◆ EXERCISE GOAL
Using the forum thread on HeidelTime, which stands ahead of the items, answer these questions:
1. At which university was HeidelTime developed?
2. Which part-of-speech tags does Stanford POS give the phrase that literally means "before 6 hour"?
3. How does HeidelTime interpret the phrase with the plural "hours"?

◆ PROVIDED TEXT
——
HeidelTime / heideltime

A multilingual, cross-domain temporal tagger developed at the Database Systems Research Group at Heidelberg University.
GNU General Public License v3.0
343 stars 67 forks source link

Singular noun vs. cardinal number > 1 (Arabic) #30

Closed bisoldi closed 9 years ago

bisoldi commented 9 years ago

I ran into a situation where a BBC article in Arabic had the phrase:

قبل 6 ساعة

Which literally means "before 6 hour".

Stanford POS tags it as NN, CD, NN. This is incorrect, the first word (on the right) is a preposition.

HeidelTime interprets this as PT1H, presumably because it read the word "hour" and because of the singularity of it ignored any cardinal numbers and defaulted to 1.

With the phrase:

قبل 6 ساعات

HeidelTime correctly picks up the cardinal number and the plural "hours" and interprets it as PT6H.

There is precedent for not having to specify the singular / plural form in Arabic, though I'm told only if it comes before the cardinal number. It's possible BBC is taking some liberty with that rule or my understanding is incorrect.

Either way, do you have any comment on this? Is this something that can be taken into account?
——
◆ EXTRACTED RECORDS

{"formula": "SiMe3(NEt2) adsorbed on amorphous SiO2 with 4.1 OH per nm²", "case": "coverage 0.69 per nm², reacted: SiC7H20N (with H from the surface, unbound)", "xc": "r2SCAN+rVV10", "remark": "this method missed its lab check; one small patch, and a learned potential made the glass; the surface is metastable, as it has a lower form; other products may be lower", "E_ads for reactive adsorption from the gas phase (negative if exothermic) [eV]": -1.08}
{"formula": "F2 adsorbed on bare TiN(100)", "case": "coverage 0.86 per nm², reacted: split into 2 × F (on Ti), 1 F-F bond opened", "xc": "r2SCAN+rVV10", "remark": "this method missed its lab check", "E_ads for reactive adsorption from the gas phase (negative if exothermic) [eV]": -9.23}
{"formula": "AlMe3 adsorbed on fluorinated anatase TiO2(101), with 5.2 terminal F and 5.2 bridging F per nm²", "case": "coverage 0.86 per nm², reacted: split into AlCH3 (on F) and C2H6 (unbound), 2 Al-C bonds opened and 1 C-C bond formed", "xc": "rev-vdW-DF2//r2SCAN+rVV10", "remark": "not checked against measurements; electrons probably enter the slab's conduction band, so it's sensitive to the cell and method; counts from the monomer, though the vapour can be largely dimers; other products may be lower", "E_ads for reactive adsorption from the gas phase (negative if exothermic) [eV]": -3.78}
{"formula": "GaN(0001) with three F for every four top Ga atoms and adsorbed SiH₄", "case": "coverage 0.95 per nm², reacted: split into SiH3 (on F) and H (on Ga), 1 Si-H bond opened", "xc": "ωB97M-V//r2SCAN+rVV10", "remark": "not checked against measurements; the slab has an unscreened polarization field; other products may be lower", "E_ads for reactive adsorption from the gas phase (negative if exothermic) [eV]": -1.42}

crystal	case	theory	remark	adsorption energy for molecular (undissociated) adsorption, negative if favorable [eV]
a-HfO2 with a surface OH coverage of 6.7 per nm²	HfI4 adsorbed, 1.19 nm² cell	ωB97M-V//r2SCAN+rVV10	not checked against measurements; one patch of a glass that a learned potential made	-3.24
clean W(110)	pentakis(dimethylamido)tantalum adsorbed on a full inhibitor layer of aniline (bound by aniline → C6H6N* + ½ H2; 2.0 per nm²), 1.48 nm² cell	rev-vdW-DF2//r2SCAN+rVV10	not checked against measurements	-0.95
methyl-terminated amorphous SiO2 with residual OH (2.8 Si-CH3 and 1.4 OH per nm²), a model of SiOCH	TiI4 adsorbed, 1.45 nm² cell	optB88-vdW//r2SCAN+rVV10	not checked against measurements; one patch of a glass that a learned potential made; the slab may have a lower form	-0.79
clean Ru(0001)	tricarbonyl(trimethylenemethane)ruthenium adsorbed on a full inhibitor layer of butanal (bound by butanal → C4H7O* + ½ H2; 3.8 per nm²), less one molecule per cell,, 1.57 nm² cell	rev-vdW-DF2//r2SCAN+rVV10	not checked against measurements	-0.35
amorphous Si3N4 with 4.3 NH2 and 4.3 NH per 100 Å² of surface	bis(cyclopentadienyl)ruthenium adsorbed on a full inhibitor layer of acetylacetone (enol) (bound by Hacac + NH2* → C5H7O2* + NH3; 3.4 per nm²), less one molecule per cell,, 1.16 nm² cell	optB88-vdW//r2SCAN+rVV10	not checked against measurements; one patch of a glass that a learned potential made; the slab has a lower form	-0.90
a-Al2O3 with a surface OH coverage of 7.2 per nm²	isopropoxodimethylaluminium adsorbed, 1.11 nm² cell	optB88-vdW//r2SCAN+rVV10	not checked against measurements; includes a surface proton's move; one patch of a glass that a learned potential made; the slab has a lower form	-2.59
hydroxylated m-ZrO2(-111) with 4.5 × 10¹⁴ bridging OH/cm²	MoCl5 adsorbed, 1.33 nm² cell	r2SCAN+rVV10	not checked against measurements; includes a rearrangement of the surface	-3.32
bare Cu(111)	trichloro(cyclopentadienyl)hafnium adsorbed on a full inhibitor layer of acetylacetone (enol) (bound by Hacac → C5H7O2* + ½ H2; 2.7 per nm²), less one molecule per cell,, 1.48 nm² cell	optB88-vdW//r2SCAN+rVV10	not checked against measurements; the inhibitors move aside, over an unknown barrier	-0.87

First-principles data

Calculations on orthorhombic Cu2SnTe3 in Imm2 (pressure: 2 GPa) with PBEsol yield a density of states within about 0.2 eV of the Fermi level of 0.133 states/eV per atom.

DFT results

Within PET-OMat-S (machine-learned potential), SnSiC (space group P-3m1, #164) (at the lattice parameters of GeSiC) (remark: without LO-TO splitting) is found to have a maximum zone-center phonon frequency (no LO-TO splitting) of 964 1/cm.
InSnSb (space group P3m1, #156) (-1.5% axial strain in the [0001] direction) was studied in DFT-HSE06, where its atomic volume equals 29.3 Å^3/atom.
——
◆ ANSWER AREA
1. Heidelberg University
2. NN, CD, NN
3. PT6H